The government in Ireland has done something with the recycling laws that has made people into wild-eyed scavengers. It has introduced a scheme whereby you can feed all your empty bottles and cans into a machine in the supermarket that crushes them down and spits out a voucher – by which I mean about 20 small plastic water bottles, for example, makes you two or three euros, which is enough for a coffee, a sandwich or some money off your shopping bill.
The government has done something with the recycling laws that has made people into wild-eyed scavengers
It’s not really a lot, obviously, but it’s just enough money to have made people lose their minds over it.

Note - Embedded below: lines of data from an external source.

{"formula": "Hf4Co2Cu", "sg": "No. 166", "case": "uniaxial [0001] strain of -1.2%", "xc": "r2SCAN meta-GGA", "lattice parameter a [Å]": 4.450, "length of lattice vector c [Å]": 21.03, "crystal density [g cm⁻³]": 12.37, "average distance from each atom to its closest neighbor [Å]": 2.621, "min. Co–1NN distance [Å]": 2.570, "d_max from Co to its first coordination shell [Å]": 3.089}
{"formula": "Mg7Zn", "sg": "P-6m2", "case": "-1% uniaxial strain along [1-100]", "xc": "DFT (PBEsol)", "lattice parameter a [Å]": 6.183, "length of lattice vector c [Å]": 5.038, "crystal density [g cm⁻³]": 2.331, "average distance from each atom to its closest neighbor [Å]": 3.062, "min. Mg–1NN distance [Å]": 3.029, "d_max from Mg to its first coordination shell [Å]": 3.191}
{"formula": "SrCr2O5", "sg": "No. 11", "xc": "DFT (PBEsol)", "lattice parameter a [Å]": 4.937, "b-axis lattice constant [Å]": 3.823, "length of lattice vector c [Å]": 10.69, "crystal density [g cm⁻³]": 4.471, "average distance from each atom to its closest neighbor [Å]": 1.844, "lattice angle β of the conventional cell [°]": 90.03}
{"formula": "VPt3", "sg": "No. 221", "xc": "r2SCAN meta-GGA", "lattice parameter a [Å]": 3.898, "crystal density [g cm⁻³]": 17.84, "average distance from each atom to its closest neighbor [Å]": 2.756, "closest interatomic contact involving platinum [Å]": 2.756, "measured": "a = 3.879 Å (diffraction)"}
{"formula": "Ti3V2Hf3", "sg": "No. 71", "case": "P = 12 GPa", "xc": "r2SCAN meta-GGA", "lattice parameter a [Å]": 3.218, "b-axis lattice constant [Å]": 4.478, "length of lattice vector c [Å]": 18.28, "crystal density [g cm⁻³]": 9.845, "average distance from each atom to its closest neighbor [Å]": 2.642, "min. Ti–1NN distance [Å]": 2.559}
{"formula": "LaNi2Ge", "sg": "No. 63", "case": "+0.8% isotropic strain within the (001) plane", "xc": "r2SCAN meta-GGA", "lattice parameter a [Å]": 4.114, "b-axis lattice constant [Å]": 17.49, "length of lattice vector c [Å]": 4.007, "crystal density [g cm⁻³]": 7.578, "average distance from each atom to its closest neighbor [Å]": 2.556, "min. Ge–1NN distance [Å]": 2.369}
{"formula": "SrRuFeO6", "sg": "No. 163", "xc": "HSE06 hybrid DFT", "lattice parameter a [Å]": 4.994, "length of lattice vector c [Å]": 10.85, "crystal density [g cm⁻³]": 4.825, "average distance from each atom to its closest neighbor [Å]": 1.926, "min. Ru–1NN distance [Å]": 1.930, "d_max from Ru to its first coordination shell [Å]": 1.930}
{"formula": "AuCuIn2Bi4", "sg": "P3m1", "xc": "r2SCAN meta-GGA", "lattice parameter a [Å]": 4.527, "length of lattice vector c [Å]": 12.39, "crystal density [g cm⁻³]": 10.01, "average distance from each atom to its closest neighbor [Å]": 2.926, "min. In–1NN distance [Å]": 2.916, "d_max from In to its first coordination shell [Å]": 3.489}
{"formula": "InGa6P7", "sg": "No. 119", "case": "-1% isotropic strain within the (110) plane", "xc": "HSE06 hybrid DFT", "lattice parameter a [Å]": 3.897, "length of lattice vector c [Å]": 38.37, "crystal density [g cm⁻³]": 4.275, "average distance from each atom to its closest neighbor [Å]": 2.372, "min. Ga–1NN distance [Å]": 2.357, "d_max from Ga to its first coordination shell [Å]": 2.365}
{"formula": "tetragonal InTe", "case": "uniaxial [001] strain of +2.4%", "xc": "r2SCAN meta-GGA", "lattice parameter a [Å]": 8.547, "length of lattice vector c [Å]": 7.384, "crystal density [g cm⁻³]": 5.970, "average distance from each atom to its closest neighbor [Å]": 3.042, "min. Te–1NN distance [Å]": 2.841, "d_max from Te to its first coordination shell [Å]": 2.841, "measured": "unstrained InTe (TlSe type, tetragonal, I4/mcm): a = 8.437, c = 7.139 Å; unstrained InTe (tetragonal, I4/mcm): density 6.29 g/cm³"}
{"formula": "LiGaMn2O6", "sg": "No. 146", "case": "moments aligned ferromagnetically", "xc": "r2SCAN meta-GGA", "lattice parameter a [Å]": 4.899, "length of lattice vector c [Å]": 13.16, "crystal density [g cm⁻³]": 5.143, "average distance from each atom to its closest neighbor [Å]": 1.878}
{"formula": "Ba3Sr3Ir3Al2Ga", "sg": "No. 8", "case": "uniaxial [010] strain of -1.6%", "xc": "r2SCAN meta-GGA", "lattice parameter a [Å]": 7.559, "b-axis lattice constant [Å]": 12.78, "length of lattice vector c [Å]": 9.031, "crystal density [g cm⁻³]": 5.455, "average distance from each atom to its closest neighbor [Å]": 2.883, "min. Al–1NN distance [Å]": 2.473}
{"formula": "CaMg3La2Pt4", "sg": "No. 21", "xc": "r2SCAN meta-GGA", "lattice parameter a [Å]": 5.924, "b-axis lattice constant [Å]": 12.66, "length of lattice vector c [Å]": 5.920, "crystal density [g cm⁻³]": 8.762, "average distance from each atom to its closest neighbor [Å]": 2.825}
{"formula": "MoPd7", "sg": "No. 139", "xc": "r2SCAN meta-GGA", "lattice parameter a [Å]": 3.919, "length of lattice vector c [Å]": 15.51, "crystal density [g cm⁻³]": 11.72, "average distance from each atom to its closest neighbor [Å]": 2.723, "min. Pd–1NN distance [Å]": 2.707, "d_max from Pd to its first coordination shell [Å]": 2.824}
{"formula": "Hg5Se4Te", "sg": "No. 160", "case": "-3% isotropic strain within the (0001) plane", "xc": "r2SCAN meta-GGA", "lattice parameter a [Å]": 4.302, "length of lattice vector c [Å]": 55.81, "crystal density [g cm⁻³]": 8.053, "average distance from each atom to its closest neighbor [Å]": 2.665, "min. Te–1NN distance [Å]": 2.785, "d_max from Te to its first coordination shell [Å]": 2.812}
{"formula": "thoreaulite (Ta2SnO6)", "case": "P = 5 GPa", "xc": "HSE06 hybrid DFT", "lattice parameter a [Å]": 17.01, "b-axis lattice constant [Å]": 4.824, "length of lattice vector c [Å]": 5.481, "crystal density [g cm⁻³]": 8.517, "average distance from each atom to its closest neighbor [Å]": 1.923, "min. Ta–1NN distance [Å]": 1.864}
{"formula": "TiPtS2Te2", "sg": "No. 10", "xc": "r2SCAN+D3(BJ)", "lattice parameter a [Å]": 6.177, "b-axis lattice constant [Å]": 3.596, "length of lattice vector c [Å]": 6.526, "crystal density [g cm⁻³]": 6.610, "average distance from each atom to its closest neighbor [Å]": 2.512, "lattice angle β of the conventional cell [°]": 103.0}
{"formula": "Ni8As2P", "sg": "C2/m", "xc": "r2SCAN meta-GGA", "lattice parameter a [Å]": 12.77, "b-axis lattice constant [Å]": 3.754, "length of lattice vector c [Å]": 5.718, "crystal density [g cm⁻³]": 8.638, "average distance from each atom to its closest neighbor [Å]": 2.278, "lattice angle β of the conventional cell [°]": 114.2}
{"formula": "HgCN2", "sg": "No. 14", "xc": "rev-vdW-DF2", "lattice parameter a [Å]": 5.557, "b-axis lattice constant [Å]": 7.032, "length of lattice vector c [Å]": 6.944, "crystal density [g cm⁻³]": 6.348, "average distance from each atom to its closest neighbor [Å]": 1.443, "lattice angle β of the conventional cell [°]": 111.9, "measured": "a = 5.552 Å (diffraction by Liu et al., on the paper's own axes)"}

Lads can be seen rifling through public bins on high streets. Because I’m thrifty and like a bargain, I can be seen down the Centra in our West Cork village with bags full of these bottles I’ve collected, feeding them into the machine and gasping with delight when I get my slip of paper with a few euros on it. You have to spend these euros in the particular shop where you’re using the machine, but that doesn’t dim the joy of the situation one bit.
It’s all very nostalgic if, like me, you remember saving up R. White’s lemonade bottles and a man coming to collect them and giving you some coins. Coke bottles, too. The young enviro-warriors like to think they’ve reinvented the wheel but they really haven’t. When I was a child we recycled everything and it was much more exciting because it involved pocket money, so it’s great that Ireland is going back to those heady days of turning trash into cash.
Leo Varadkar, before he resigned for getting almost everything else wrong, did at least come up with this bottle-crushing idea, and I would have to hand it to him, it’s the dog’s do-dahs.